I am writing a path tracer for GPU using CUDA 10.2. The entire program ran fine until i added a recursive call to the trace function. nvcc still compiles it, although with the warning: "Severity Code Description Project File Line Suppression State Warning Stack size for entry function '' cannot be statically determined". When the GPU reaches the point it stops and the next time CPU gets an cudaError from an API call it is cuda error 715, which is cudaErrorIllegalInstruction. I tried recreating the issue by writing another recursive kernel/function pair, and the compiler gave the same warning, but it executed expectedly.
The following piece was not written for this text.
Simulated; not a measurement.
{"material": "amorphous Si₀.₈Al₀.₂O₁.₆₃N₀.₁₈ on GaN", "family": "amorphous insulators on GaN and silicon carbide", "design": {"channel": "GaN", "host": "Si", "guest": "Al", "share": 0.2, "nitrogen": 0.1}, "what": "one cell of amorphous Si₀.₈Al₀.₂O₁.₆₃N₀.₁₈", "formula": "Al8N8O68Si34", "method": "Quenched from the melt with the learned potential PET-MAD, which also gave the vibrations, and relaxed with its cell in r²SCAN (our DFT code). The gap with vibrations is from one snapshot, so its difference from the gap at rest is noisy. A gap is at Γ. It passes over one filled level for every 20 anions, and up to as many empty ones that are spread over fewer than ten atoms. The optical permittivity is from r²SCAN in VASP.", "check_against_measurements": {"summary": "Barriers for holes were compared with 18 photoemission values from three groups, mostly of simple oxides on GaN. A change of insulator within one group's values was 0.63 eV off, against 1.03 eV for predicting no change, but among the metal oxides alone it was hardly better than predicting no change. Barriers for electrons failed the same check (1.6 eV off, no better than no change), and oxynitrides, the interface's own dipole and the other properties are unchecked.", "properties": {"barrier for holes": {"bar": "missed, with an error in a change of 0.63 eV, where 0.5 was allowed and predicting no change gives 1.03", "least_change_taken_as_resolved": "0.65 eV"}}, "failed": {"barrier for electrons": "an error in a change of 1.63 eV, against a bar of 0.50 and 1.60 for predicting no change"}}, "known_limit": "Against 12 measured cases on GaN and SiC, ten of this method's conduction edges were within about 0.8 eV, as often high as low. MgO's was about 3 eV too low, and that of an oxide of Al and Ti 1.5 eV too high. So a change in the barrier for electrons between insulators was no better than predicting none.", "caveats": ["By our own rule, a cell is partly crystallised if its cations' strongest Bragg peak is over half a perfect crystal's. Glassy ones have 0.15 to 0.4 of it, and some lie between.", "The hybrid's gaps of these glasses can miss those of real films by about 2 eV either way. Silica's is 9.9 eV against a measured 8.9 (Afanas'ev and Stesmans, 2000), and MgO's barriers on GaN are 2.3 eV for holes and 0.1 for electrons, against a measured 1.2 and 2.8 (Supardan and colleagues, 2019)."], "quench_ps": 13.8, "partly_crystallised": false, "density_g_cm3": 2.457, "optical_permittivity_zz": 2.375, "gap_ev": {"r2scan": 5.138, "hse06": 6.115, "dielectric_dependent_pbe0": 8.502, "dielectric_dependent_pbe0_with_vibrations": 8.473}, "cations": {"Al": {"anions_around": 4.125, "median_bond_angstrom": 1.808}, "Si": {"anions_around": 4.0, "median_bond_angstrom": 1.627}}, "largest_force_left_ev_angstrom": 0.021, "structure_from_learned_potential": {"lattice_angstrom": [[11.725, 0.0, 0.0], [0.0, 11.725, 0.0], [0.0, 0.0, 11.725]], "sites_fractional": [["O", 0.6029, 0.9652, 0.6044], ["Si", 0.0426, 0.2062, 0.0712], ["Si", 0.0965, 0.8731, 0.4653], ["Al", 0.9021, 0.8754, 0.8479], ["O", 0.167, 0.6625, 0.989], ["O", 0.7362, 0.193, 0.1238], ["O", 0.4126, 0.4446, 0.7549], ["O", 0.4507, 0.0311, 0.4356], ["O", 0.592, 0.691, 0.745], ["Si", 0.8454, 0.7888, 0.4566], ["N", 0.7102, 0.6376, 0.9312], ["Si", 0.8642, 0.3776, 0.4602], ["O", 0.9566, 0.2555, 0.8265], ["N", 0.3271, 0.16, 0.2843], ["Si", 0.6446, 0.2899, 0.0815], ["Si", 0.3156, 0.9111, 0.7875], ["O", 0.5251, 0.029, 0.2258], ["Si", 0.8728, 0.5944, 0.6024], ["N", 0.9455, 0.5588, 0.01], ["Si", 0.44, 0.1399, 0.8194], ["O", 0.1007, 0.566, 0.3868], ["O", 0.8759, 0.4617, 0.5683], ["O", 0.24, 0.4583, 0.8871], ["O", 0.3386, 0.9253, 0.2609], ["O", 0.0898, 0.9743, 0.5544], ["O", 0.4104, 0.6152, 0.6019], ["Si", 0.7333, 0.2039, 0.6024], ["O", 0.079, 0.4713, 0.1932], ["Si", 0.9702, 0.4634, 0.1134], ["N", 0.4302, 0.4117, 0.5278], ["O", 0.3129, 0.5992, 0.3932], ["O", 0.4057, 0.8388, 0.7155], ["Si", 0.2488, 0.7105, 0.8924], ["O", 0.5594, 0.6772, 0.1163], ["O", 0.1181, 0.2207, 0.1823], ["O", 0.9233, 0.7262, 0.8875], ["O", 0.9788, 0.8109, 0.4457], ["O", 0.1162, 0.1788, 0.9564], ["Si", 0.1984, 0.6642, 0.3774], ["Si", 0.0812, 0.2017, 0.8221], ["O", 0.9815, 0.338, 0.0387], ["O", 0.9947, 0.9257, 0.9539], ["Si", 0.1668, 0.4332, 0.7702], ["Si", 0.0937, 0.4384, 0.3287], ["Si", 0.0208, 0.9587, 0.0829], ["O", 0.8643, 0.4511, 0.1948], ["Al", 0.6493, 0.9676, 0.8936], ["Al", 0.4872, 0.2757, 0.5787], ["Si", 0.082, 0.9677, 0.6914], ["O", 0.6587, 0.3068, 0.9443], ["O", 0.3709, 0.635, 0.8574], ["O", 0.757, 0.4141, 0.3781], ["O", 0.1624, 0.2966, 0.7593], ["Al", 0.439, 0.5527, 0.4478], ["O", 0.9701, 0.8984, 0.722], ["O", 0.5271, 0.6198, 0.3535], ["Si", 0.742, 0.4674, 0.2516], ["Al", 0.4526, 0.7027, 0.7192], ["O", 0.2056, 0.3584, 0.3278], ["O", 0.706, 0.2793, 0.7172], ["O", 0.7509, 0.9102, 0.7828], ["O", 0.1573, 0.6879, 0.7848], ["Al", 0.9456, 0.3884, 0.8887], ["Si", 0.2463, 0.2589, 0.2331], ["O", 0.7873, 0.0811, 0.6406], ["Si", 0.8276, 0.8393, 0.194], ["Si", 0.8431, 0.6603, 0.9869], ["N", 0.7841, 0.7557, 0.0858], ["O", 0.9841, 0.3765, 0.389], ["O", 0.6232, 0.475, 0.7858], ["O", 0.7647, 0.0216, 0.9729], ["O", 0.2937, 0.8385, 0.906], ["O", 0.8307, 0.2578, 0.5192], ["Si", 0.402, 0.0465, 0.3001], ["O", 0.1747, 0.7488, 0.4995], ["Si", 0.5757, 0.048, 0.493], ["Si", 0.6822, 0.6014, 0.7924], ["N", 0.9497, 0.0932, 0.0994], ["O", 0.667, 0.0017, 0.3951], ["O", 0.392, 0.2241, 0.9205], ["O", 0.4387, 0.4347, 0.9834], ["O", 0.9563, 0.8754, 0.1742], ["Si", 0.2079, 0.8885, 0.2451], ["O", 0.5967, 0.8482, 0.966], ["Si", 0.3597, 0.4831, 0.6324], ["Al", 0.1413, 0.6467, 0.6357], ["O", 0.8069, 0.8064, 0.325], ["Si", 0.373, 0.4898, 0.878], ["N", 0.6059, 0.1858, 0.5308], ["Si", 0.6995, 0.3658, 0.8251], ["O", 0.0877, 0.091, 0.7461], ["O", 0.1965, 0.8998, 0.7209], ["O", 0.7942, 0.8687, 0.5551], ["O", 0.1387, 0.9376, 0.3539], ["Si", 0.5954, 0.6781, 0.2524], ["O", 0.7513, 0.9691, 0.1878], ["O", 0.1934, 0.7494, 0.2681], ["Si", 0.6463, 0.7345, 0.0226], ["O", 0.818, 0.6596, 0.4922], ["O", 0.0438, 0.4854, 0.8192], ["O", 0.3422, 0.0415, 0.8107], ["O", 0.5149, 0.2524, 0.1012], ["Si", 0.8035, 0.079, 0.0891], ["O", 0.6583, 0.3991, 0.1657], ["O", 0.9972, 0.6419, 0.628], ["Al", 0.0481, 0.6258, 0.9003], ["O", 0.5575, 0.0736, 0.8501], ["O", 0.7941, 0.6135, 0.7129], ["Si", 0.7357, 0.9529, 0.6462], ["O", 0.6029, 0.8177, 0.2712], ["O", 0.8141, 0.4301, 0.8567], ["O", 0.1516, 0.9413, 0.1279], ["Si", 0.628, 0.9536, 0.2727], ["O", 0.7123, 0.6013, 0.2543], ["O", 0.4413, 0.2122, 0.7025], ["Si", 0.407, 0.3036, 0.0321], ["O", 0.301, 0.3193, 0.1167], ["N", 0.2156, 0.5043, 0.6524]]}, "structure_after_r2scan": {"lattice_angstrom": [[12.16, 0.28, 0.044], [0.28, 11.64, 0.166], [0.044, 0.166, 11.33]], "sites_fractional": [["O", 0.6061, 0.9616, 0.6058], ["Si", 0.0395, 0.1999, 0.0599], ["Si", 0.1092, 0.8642, 0.4711], ["Al", 0.9061, 0.8795, 0.8408], ["O", 0.1597, 0.6504, 0.9906], ["O", 0.7385, 0.1997, 0.1318], ["O", 0.4158, 0.4373, 0.7547], ["O", 0.458, 0.0241, 0.4342], ["O", 0.5733, 0.7056, 0.743], ["Si", 0.8609, 0.7946, 0.4587], ["N", 0.7113, 0.6526, 0.9226], ["Si", 0.8644, 0.3775, 0.4721], ["O", 0.9541, 0.2754, 0.8031], ["N", 0.3196, 0.1434, 0.2827], ["Si", 0.6435, 0.2977, 0.0908], ["Si", 0.3086, 0.9123, 0.8176], ["O", 0.5215, 0.0199, 0.2167], ["Si", 0.8777, 0.5942, 0.607], ["N", 0.9383, 0.5539, 0.0016], ["Si", 0.4475, 0.1353, 0.8252], ["O", 0.1061, 0.5557, 0.3814], ["O", 0.8774, 0.4583, 0.5841], ["O", 0.2451, 0.4418, 0.8898], ["O", 0.3404, 0.9129, 0.2582], ["O", 0.1452, 0.9361, 0.5786], ["O", 0.4056, 0.6147, 0.5967], ["Si", 0.725, 0.2055, 0.6033], ["O", 0.0624, 0.4617, 0.1917], ["Si", 0.9589, 0.454, 0.1095], ["N", 0.4293, 0.4105, 0.5225], ["O", 0.3148, 0.5867, 0.3764], ["O", 0.3608, 0.8319, 0.7155], ["Si", 0.2423, 0.7039, 0.8965], ["O", 0.5671, 0.6888, 0.1151], ["O", 0.1242, 0.2128, 0.1634], ["O", 0.9239, 0.7281, 0.8793], ["O", 0.9836, 0.8373, 0.4608], ["O", 0.0975, 0.1645, 0.9353], ["Si", 0.1997, 0.6502, 0.3669], ["Si", 0.0687, 0.2058, 0.7976], ["O", 0.9773, 0.3331, 0.0297], ["O", 0.9911, 0.9257, 0.9505], ["Si", 0.1716, 0.4264, 0.7717], ["Si", 0.0868, 0.428, 0.3301], ["Si", 0.02, 0.9572, 0.0816], ["O", 0.8529, 0.4368, 0.1871], ["Al", 0.6627, 0.9827, 0.8954], ["Al", 0.4825, 0.2724, 0.5794], ["Si", 0.0881, 0.974, 0.701], ["O", 0.658, 0.323, 0.9502], ["O", 0.3597, 0.6256, 0.8553], ["O", 0.7609, 0.4225, 0.3898], ["O", 0.1628, 0.2921, 0.7511], ["Al", 0.4384, 0.5517, 0.4407], ["O", 0.9779, 0.9061, 0.7144], ["O", 0.528, 0.6254, 0.3545], ["Si", 0.7407, 0.468, 0.2562], ["Al", 0.4368, 0.7051, 0.7152], ["O", 0.192, 0.3399, 0.3275], ["O", 0.6961, 0.2865, 0.717], ["O", 0.758, 0.9086, 0.787], ["O", 0.1561, 0.6986, 0.7815], ["Al", 0.9413, 0.4011, 0.8782], ["Si", 0.2409, 0.2464, 0.2287], ["O", 0.7784, 0.0794, 0.6425], ["Si", 0.8325, 0.8413, 0.1896], ["Si", 0.8411, 0.6635, 0.9774], ["N", 0.7881, 0.7585, 0.0826], ["O", 0.9806, 0.3752, 0.3982], ["O", 0.6221, 0.4905, 0.7804], ["O", 0.7734, 0.0409, 0.9662], ["O", 0.2957, 0.8217, 0.9311], ["O", 0.8256, 0.2561, 0.5248], ["Si", 0.4026, 0.0329, 0.2965], ["O", 0.1704, 0.7281, 0.4942], ["Si", 0.5766, 0.0491, 0.4912], ["Si", 0.6729, 0.618, 0.7833], ["N", 0.9493, 0.0939, 0.1023], ["O", 0.6678, 0.0111, 0.3886], ["O", 0.4017, 0.2221, 0.9277], ["O", 0.4372, 0.4333, 0.9911], ["O", 0.9578, 0.8707, 0.1724], ["Si", 0.2123, 0.8857, 0.2417], ["O", 0.6064, 0.8698, 0.9741], ["Si", 0.3599, 0.4817, 0.63], ["Al", 0.1373, 0.6407, 0.6363], ["O", 0.8179, 0.8128, 0.3263], ["Si", 0.3697, 0.4813, 0.8794], ["N", 0.6027, 0.1869, 0.5303], ["Si", 0.6975, 0.3777, 0.8234], ["O", 0.0621, 0.11, 0.7009], ["O", 0.1818, 0.9505, 0.7974], ["O", 0.7941, 0.8624, 0.5589], ["O", 0.1467, 0.9337, 0.3563], ["Si", 0.6009, 0.6832, 0.255], ["O", 0.7531, 0.9721, 0.182], ["O", 0.1929, 0.7457, 0.2597], ["Si", 0.6528, 0.7473, 0.0219], ["O", 0.8506, 0.6591, 0.4815], ["O", 0.0531, 0.4854, 0.8216], ["O", 0.3746, 0.0227, 0.8421], ["O", 0.5214, 0.2542, 0.113], ["Si", 0.808, 0.0874, 0.0896], ["O", 0.6508, 0.4039, 0.1804], ["O", 0.9968, 0.633, 0.6445], ["Al", 0.0463, 0.6258, 0.8985], ["O", 0.5735, 0.0899, 0.8443], ["O", 0.7802, 0.6304, 0.698], ["Si", 0.7347, 0.9507, 0.6467], ["O", 0.6174, 0.8196, 0.2783], ["O", 0.8092, 0.4372, 0.8494], ["O", 0.1481, 0.9414, 0.1245], ["Si", 0.6312, 0.9565, 0.2676], ["O", 0.7155, 0.6044, 0.257], ["O", 0.4278, 0.2001, 0.6987], ["Si", 0.4126, 0.3005, 0.0416], ["O", 0.3047, 0.317, 0.1219], ["N", 0.2202, 0.5028, 0.6532]]}, "run_times": ["r²SCAN and HSE06 on the channel's crystal in our DFT code (4 atoms): 11 s on 16 vCPUs (Intel Xeon).", "melt, quench and vibrations of the glass with PET-MAD, 6 runs (118 atoms): 1,769 to 3,896 s each on 4 vCPUs (AMD EPYC).", "r²SCAN relaxation of the glass in our DFT code, 6 runs (118 atoms): 90 to 330 s each on 16 vCPUs (AMD EPYC, Intel Xeon).", "levels of the glass in our DFT code, once with HSE06 and twice with dielectric-dependent PBE0, 6 runs (118 atoms): 316 to 517 s each on 16 vCPUs (AMD EPYC, Intel Xeon).", "melt and quench of the insulator on the channel with PET-MAD, 10 runs (303 atoms): 811 to 2,519 s each on 16 vCPUs (AMD EPYC, Intel Xeon).", "r²SCAN relaxation of the stack in our DFT code, 10 runs (393 atoms): 406 to 1,847 s each on 16 vCPUs (AMD EPYC, Intel Xeon)."]}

Unfortunately this means i have to dump my entire function here (if there are any questions to the functions and types used i will happily answer them):
__device__ Vec3 trace(
const Settings& settings,
const Ray& r,
const Shape* shapes,
const size_t nshapes,
uint8_t bounces,
curandState& randState) {
if (bounces >= settings.maxBounces) {
return Vec3(0.0f);
}
const Shape* shape = nullptr;
float t = inf;
bool flipNormal;
float dist;
for (size_t i = 0; i < nshapes; i++) {
if (shapes[i].intersect(r, dist, flipNormal) && dist < t) {
shape = shapes + i;
t = dist;
}
}
if (shape == nullptr)
return settings.background;
const Vec3 hitPos = r.ori + t * r.dir;
const Vec3 normal = flipNormal ? -shape->normal(hitPos) : shape->normal(hitPos);
const Vec3 hemiDir = cosineSample(normal, randState);
const Vec3 traceCol = trace(
settings,
Ray(hitPos + normal * settings.bias, hemiDir),
shapes,
nshapes,
bounces + 1,
randState
);
return shape->surface.emittance + shape->surface.color * traceCol;
}
Has anyone else had this issue and in that case, how was it fixed? I could probably redesign to a non-recursive design, although it wouldn't be an optimal solution. I don't even know where to start with debugging this issue, so any ideas are greatly appreciated.